How 'upskirting' makes women victims of non-consensual porn without realising

New 'legal upskirting' trends makes women victims of non-consensual porn without realising

Some have been found to be filming up women's skirts (Stock image)

Thursday, January 25, 2018

As the Harvey Weinstein scandal and the Presidents Club bacchanalia continue to dominate headlines, an equally nefarious trend appears to be simmering beneath the surface, almost unnoticed.

The trend is known as 'upskirting' and it involves men taking pictures up women's skirts before uploading the footage online. It's not exactly new, but with the rise of smartphones it's easier - and more prevalent - than ever.

Perpetrators can be prosecuted for outraging public decency, but fines for this offence can be as little as £20 - nothing more than a slap on the wrist for the sexist perpetators.

In addition to the lenient punishments, the trend is also being encouraged by porn websites, which are happy to host many of the videos created - despite the women involved often not even knowing the footage exists.

Public transport is a popular theatre of operation for the camera-phone perverts, as busy train and tube carriages provide the ideal environment for someone to take a sneaky photograph, with everyone crammed in like sardines and trying their best to avoid eye-contact.
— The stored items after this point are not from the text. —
Relaxed structures: ScAl

In ScAl, every Sc atom was replaced by Ni, Ru or Rh. Each began in the structure of ScAl, and the atoms and the lattice relaxed within its symmetry.

ScAl (Pm-3m), relaxed in PBE (VASP):
{"group": "Pm-3m", "cell": {"a": 3.38}, "sites": [["Al", "1a", 0, 0, 0], ["Sc", "1b", 0.5, 0.5, 0.5]]}

ScAl (Pm-3m), relaxed in MS2 (VASP):
{"group": "Pm-3m", "cell": {"a": 3.352}, "sites": [["Al", "1a", 0, 0, 0], ["Sc", "1b", 0.5, 0.5, 0.5]]}

NiAl (Pm-3m), relaxed in PBE (VASP):
{"group": "Pm-3m", "cell": {"a": 2.892}, "sites": [["Al", "1a", 0, 0, 0], ["Ni", "1b", 0.5, 0.5, 0.5]]}

RhAl (Pm-3m), relaxed in MS2 (VASP):
{"group": "Pm-3m", "cell": {"a": 2.973}, "sites": [["Al", "1a", 0, 0, 0], ["Rh", "1b", 0.5, 0.5, 0.5]]}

Some people even have hidden cameras pointing upwards in their shoes to make the recording process even easier.

Instances of upskirting are increasing at a rapid rate. In 2014 the British Transport Police recorded 31 upskirting incidents, then 44 in 2014 and 71 last year. It's also becoming ever more popular at other venues, such as music festivals.

Lone voice

Now one woman is fighting back, having been a victim of upskirting herself.

Gina Martin found herself being photographed at British Summer Time music festival in London. She found out when she saw one of the men sending the photo to his friend. Although she managed to grab the phone and ran to security, she didn't get the redress she was hoping for.

Martin says: "I got a call five days later saying the case was closed and was told by the Met police 'there's not much we can do' because 'it's not a graphic image.'"

Now she is campaigning to make upskirting a sexual offence, as this is "the only effective way of capturing everyone who commits this act."

Justice Secretary David Lidington has said he is receiving advice on the matter and hopes a decision on new legislation will be made soon. 

Whether Martin's campaign will be successful remains to be seen. But, in the current climate, she won't be short of support.